I am wondering how to generate a random double number inside the entire double range in Python, so that the order of magnitude of the number (math.log10
) has an equal chance to be any of the possible magnitudes (range(-307, 309)
).
I tried the following code but it does not give intended result:
from random import random, uniform
from collections import Counter
import math
import sys
random_numbers = [random()/random() for i in range(2048)]
count = Counter([int(math.log10(i)) for i in random_numbers])
print(count.most_common())
uniform_numbers = [uniform(sys.float_info.min, sys.float_info.max) for i in range(2048)]
count1 = Counter([int(math.log10(i)) for i in uniform_numbers])

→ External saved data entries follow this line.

formula	space group	system	theory	remark	result	measured
triclinic BaMnNbO5	P-1, no. 2	-	r2SCAN+U	-	E_form -2.9 eV atom⁻¹	-
hexagonal ScMgCCl	P63mc, no. 186	-	r2SCAN meta-GGA	-	magnetization M 0.0 μ_B/atom	-
tetragonal BePdW2O8	P42/m, no. 84	-	HSE06 hybrid DFT	-	calculated minimum direct energy gap 3.66 eV; bandgap calculated with spin–orbit coupling (SOC) 3.64 eV	-
Cu4V3O8	R3	-	r2SCAN+U	the magnetic order is undecided	largest atomic magnetic moment 0.79 μB; volume magnetization μ_0M 0.21 T; energy of the lowest non-ferromagnetic order relative to the ferromagnetic state 0.0 meV per magnetic atom	-
orthorhombic ordered In0.5GaAl0.5O3	Pmma, no. 51	-	r2SCAN meta-GGA	-	mass density 5.98 g/cm³; formation energy with respect to competing phases 60 meV atom⁻¹; energy of cohesion 5.15 eV atom⁻¹	-
tetragonal Sc2Ge	I4/mmm, no. 139	-	r2SCAN meta-GGA	-	largest atomic magnetic moment 0.47 μB; volume magnetization μ_0M 0.08 T; magnitude of the spin polarization at the Fermi level 17 %; energy of the lowest non-ferromagnetic order relative to the ferromagnetic state 8 meV per magnetic atom	-
rhombohedral Mg3Mn2O5	R-3m, no. 166	double counting: following, bands: pbesol, kelvin: 600	PBEsol+DMFT at 600 K, paramagnetic	-	E_g (DMFT, paramagnetic) 4.5 eV; DMFT long-time local moment along one axis in the paramagnetic state, maximum over sites 4.85 μB; largest single-axis instantaneous local moment from dynamical mean-field theory 4.86 μB	-
sapphire (Al2O3)	-	(11-23) face	r2SCAN meta-GGA	-	surface energy σ 2.2 J/m2	Al2O3 (R-3c): mean surface energy 1 J/m² (from equilibrium with liquid nickel, sessile drop)
MoTc2Ni3Si3	Pnma	-	r2SCAN meta-GGA	-	E_form -0.5 eV atom⁻¹	-
Ni2FeGa	Fm-3m	(211) surface	r2SCAN meta-GGA	-	work function 4.5 eV	-
Zr3Ti3MnSb2	P-62m	-	r2SCAN meta-GGA	-	bulk modulus K 114 GPa	-
orthorhombic CaSc2O4	Cmcm, no. 63	-	r2SCAN meta-GGA	-	bulk modulus K 162 GPa	-
trigonal CaMgTe2	P3m1, no. 156	-	r2SCAN+rVV10	-	atomic volume 33 Å3/atom	-
orthorhombic Y2ZnGeO6	Pca21, no. 29	-	PET-MAD, harmonic, on a structure that the potential relaxed and DFT didn't	-	frequency of the softest zone-centre optic mode with a machine-learning interatomic potential (negative when imaginary) 78 cm^-1; MLIP highest zone-center phonon frequency without the non-analytical correction 732 cm^-1; lowest phonon frequency at cell-doubling wavevectors from a machine-learning potential (negative if imaginary) 55 cm^-1; MLIP minimum phonon frequency ω_min (negative if imaginary, otherwise 0) 0 cm^-1; upper limit of the phonon spectrum predicted by an ML potential 745 cm^-1; average phonon frequency from a machine-learning interatomic potential 347 cm^-1	-
orthorhombic Sb2Te3	Pbcn, no. 60	-	r2SCAN meta-GGA	-	mass density 5.81 g/cm³; formation energy with respect to competing phases 85 meV atom⁻¹; energy of cohesion 2.42 eV atom⁻¹	Sb2Te3 (R-3m): density 6.44 g/cm³ (298 K), cohesive energy 2.53 eV per atom (heats of formation)
cubic Cs3AuIn6	Pm-3m, no. 221	-	r2SCAN meta-GGA	-	atomic volume 39 Å3/atom	-
tetragonal NiCuSi2	I-4m2, no. 119	-	r2SCAN meta-GGA	-	mass density 5.89 g/cm³; formation energy with respect to competing phases 25 meV atom⁻¹; energy of cohesion 4.73 eV atom⁻¹; Fermi-level density of states 0.24 per eV per atom	-
Re(NH3)2O(OH)2·2H2O	C2	-	HSE06+D3	-	E_form -0.8 eV atom⁻¹	-
(11-22)-oriented trigonal Ti3CrCo6Si2 surface	P3m1, no. 156	-	r2SCAN meta-GGA	-	surface energy σ 2.5 J/m2	-
(011)-oriented orthorhombic CaSn2O4 surface	Imma, no. 74	-	r2SCAN meta-GGA	-	surface energy σ 0.6 J/m2	-
YThCrCoSi4	Pmmn	(016) surface	r2SCAN meta-GGA	-	surface energy σ 1.6 J/m2	-
Sc2Si	I4/mcm	-	r2SCAN meta-GGA	-	magnetization M 0.6 μ_B/atom	-
monoclinic Mg3ScAlN4	P21/c, no. 14	-	r2SCAN meta-GGA	-	mass density 3.18 g/cm³; formation energy with respect to competing phases 16 meV atom⁻¹; energy of cohesion 4.89 eV atom⁻¹	-
orthorhombic ordered Sc0.75Ga0.25N	Pmn21, no. 31	-	r2SCAN meta-GGA	-	atomic volume 12 Å3/atom	-
monoclinic Nb7O17	C2/c, no. 15	-	r2SCAN meta-GGA	-	atomic volume 12 Å3/atom	-
Hf4Zr3GeO16	I-4m2	(101) surface	r2SCAN meta-GGA	-	surface energy σ 1.3 J/m2	-
tetragonal Y7Zn2H10	I4/mmm, no. 139	-	r2SCAN meta-GGA	-	shear modulus G 51 GPa; Young's modulus 125 GPa	-
monoclinic In13P11S3	Cc, no. 9	-	HSE06 hybrid DFT	-	calculated minimum direct energy gap 1.52 eV	-
orthorhombic MgVO2	Pmmn, no. 59	-	r2SCAN+U	-	magnetization M 0.0 μ_B/atom	-
(011)-oriented monoclinic LiNd2OsO6 surface	P21/c, no. 14	-	r2SCAN meta-GGA	4f levels left out	ionization potential 3.6 eV	-
orthorhombic Sr27Se20S6	Immm, no. 71	-	r2SCANh	-	E_form -2.4 eV atom⁻¹	-
cubic NaCaSb	F-43m, no. 216	-	r2SCAN meta-GGA	-	E_form -1.0 eV atom⁻¹	-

DFT results

According to r2SCAN+rVV10, the LaZn (110)/AlN (11-20) interface (remark: this method failed a lab check: work of separation) has a separation work of 1.74 J m⁻².

According to r2SCAN+rVV10, P63/mmc Ti(0001) on Cm ScAl3N4(010) [wurtzite (11-20)] (remark: this method failed a lab check: work of separation) has a separation work of 3.06 J m⁻².

According to r2SCAN+rVV10, the NaBr (100)/BaZnOS (010) interface has a separation work of 0.280 J m⁻², a minimum distance across the interface d_min of 2.84 Å and an interface dipole Δ of -0.691 eV.

At the r2SCAN+rVV10 level, the hexagonal CdS (11-20)/Al2TiO5 (011) interface shows a separation work of 0.381 J m⁻², a minimum distance across the interface d_min of 2.33 Å and an interface dipole Δ of 0.819 eV.

At the r2SCAN+rVV10 level, the HgF2 (110)/Ca3WO6 (001) interface, lattice match 2 shows a separation work of 1.94 J m⁻², a minimum distance across the interface d_min of 2.03 Å and an interface dipole Δ of 1.40 eV.

According to r2SCAN+rVV10, the NaI (100)/Ba3P4 (010) interface has a separation work of 0.365 J m⁻², a minimum distance across the interface d_min of 2.88 Å and an interface dipole Δ of 0.594 eV.

At the r2SCAN+rVV10 level, the tetragonal ZrO2 (100)/TiO2 (112) [I41/amd] interface shows a separation work of 1.21 J m⁻², a minimum distance across the interface d_min of 1.72 Å and an interface dipole Δ of -1.10 eV.

According to r2SCAN+rVV10, the InGaP2 (100) [zincblende (110)]/AlInP2 (100) [zincblende (110)] interface has a separation work of 2.10 J m⁻², a minimum distance across the interface d_min of 2.36 Å and an interface dipole Δ of 0.0925 eV.

At the r2SCAN+rVV10 level, P63/mmc Hf(0001) on Pnma Pd3B(010) shows a separation work of 4.46 J m⁻², a minimum distance across the interface d_min of 2.64 Å and a V_CPD of 0.200 eV.

At the r2SCAN+rVV10 level, the HfSi (110)/NaCl (100) interface (remark: this method failed a lab check: work of separation) shows a separation work of 0.528 J m⁻².

According to r2SCAN+rVV10, the MgO (100)/Zn2SnO4 (010) [spinel (110)] interface has a separation work of 1.32 J m⁻², a minimum distance across the interface d_min of 2.05 Å and an interface dipole Δ of -1.46 eV.

According to r2SCAN+rVV10, the ZnO (10-10)/Zr3N4 (100) interface has a separation work of 2.06 J m⁻², a minimum distance across the interface d_min of 1.95 Å and an interface dipole Δ of 0.297 eV.

At the r2SCAN+rVV10 level, P63/mmc AuSn(10-11) on F-43m GaN(100) (remark: this method failed a lab check: work of separation) shows a separation work of 2.91 J m⁻².

At the r2SCAN+rVV10 level, the TiB2 (10-11)/Ni3Ge (111) interface shows a separation work of 3.99 J m⁻², a minimum distance across the interface d_min of 2.05 Å and a V_CPD of -0.453 eV.

At the r2SCAN+rVV10 level, the rhombohedral Al2O3 (0001)/SrF2 (111) interface shows a separation work of 1.06 J m⁻², a minimum distance across the interface d_min of 1.80 Å and an interface dipole Δ of 0.305 eV.

At the r2SCAN+rVV10 level, the VRh3 (100)/BaTe2 (101) interface (remark: this method failed a lab check: work of separation) shows a separation work of 2.76 J m⁻².

According to r2SCAN+rVV10, the RbF (100)/BaNb2O6 (021) interface has a separation work of 0.643 J m⁻², a minimum distance across the interface d_min of 2.10 Å and an interface dipole Δ of -0.893 eV.

According to r2SCAN+rVV10, Fm-3m NaBr(100) on Pbca ZnSb(010) has a separation work of 0.217 J m⁻², a minimum distance across the interface d_min of 2.67 Å and an interface dipole Δ of -0.754 eV.

According to r2SCAN+rVV10, the NaI (100)/SnF3 (100) interface has a separation work of 0.342 J m⁻², a minimum distance across the interface d_min of 2.26 Å and an interface dipole Δ of -0.0685 eV.

According to r2SCAN+rVV10, the CaO (100)/ScAlN2 (110) [wurtzite (10-10)] interface, lattice match 2 has a separation work of 1.36 J m⁻², a minimum distance across the interface d_min of 1.93 Å and an interface dipole Δ of -1.56 eV.

According to r2SCAN+rVV10, the TiO2 (100) [P42/mnm]/rhombohedral LaAlO3 (11-20) interface has a separation work of 2.39 J m⁻², a minimum distance across the interface d_min of 1.85 Å and an interface dipole Δ of 0.791 eV.

According to r2SCAN+rVV10, the PdTe2 (0001)/tetragonal PbTiO3 (100) interface (remark: this method failed a lab check: work of separation) has a separation work of 0.421 J m⁻².

According to r2SCAN+rVV10, the CaI2 (0001)/MgB4 (100) interface has a separation work of 0.292 J m⁻², a minimum distance across the interface d_min of 3.13 Å and an interface dipole Δ of -0.611 eV.

According to r2SCAN+rVV10, Fm-3m KF(100) on Fm-3m RbCl(100) has a separation work of 0.224 J m⁻², a minimum distance across the interface d_min of 2.96 Å and an interface dipole Δ of -0.151 eV.

According to r2SCAN+rVV10, the bcc W (110)/ScAs (100) interface has a separation work of 2.89 J m⁻², a minimum distance across the interface d_min of 2.56 Å and a V_CPD of 0.518 eV.

According to r2SCAN+rVV10, Ta(110) on Ta2C(01−12) (anti-CdI2 structure) has an ideal work of separation (W_sep) of 4.22 J m⁻², a work of adhesion (limited to the metal's work of cohesion) of 4.22 J m⁻², a Young's contact angle of 61.5 ° and an equilibrium interface separation d_eq of 1.95 Å.

According to r2SCAN+rVV10, P-6m2 NbN(10-12) on Fm-3m CaO(100) (remark: this method failed a lab check: work of separation) has a separation work of 1.55 J m⁻².

According to r2SCAN+rVV10, the ZnO (0001)B/ZrSe2 (0001) interface, lattice match 2 has a separation work of 0.673 J m⁻² and a minimum distance across the interface d_min of 2.38 Å.

According to r2SCAN+rVV10, the TaN (10-11) [P-62m]/MgGeN2 (010) interface (remark: this method failed a lab check: work of separation) has a separation work of 2.50 J m⁻².

At the r2SCAN+rVV10 level, the KMgF3 (110)/cubic LaAlO3 (110) interface, lattice match 3 shows a separation work of 2.55 J m⁻², a minimum distance across the interface d_min of 1.91 Å and an interface dipole Δ of 0.0312 eV.

At the r2SCAN+rVV10 level, Pmc21 InGaN2(010) [wurtzite (10-10)] on P63mc ZnO(10-10) shows a separation work of 3.22 J m⁻², a minimum distance across the interface d_min of 1.97 Å and an interface dipole Δ of -0.408 eV.

According to r2SCAN+rVV10, the ZrC (100)/PdTe (10-10) interface has a separation work of 0.862 J m⁻², a minimum distance across the interface d_min of 2.24 Å and a V_CPD of -1.09 eV.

print(count1.most_common())
[(0, 1862), (1, 93), (-1, 68), (2, 14), (-2, 10), (3, 1)]
[(307, 1055), (308, 888), (306, 95), (305, 10)]
CodePudding user response:
Because logarithm and exponential are inverse functions of eachother, you can do that by generating a number along a uniform distribution, and then compute its exponential
import numpy as np
N = 100
x = 10 ** np.random.uniform(low=-307, high=309, size=N)
keep in mind that the resulting distribution will not be uniform (because it is "distorted" by the exponential). Very often, the sample will be very close to 0 or very close to infinity.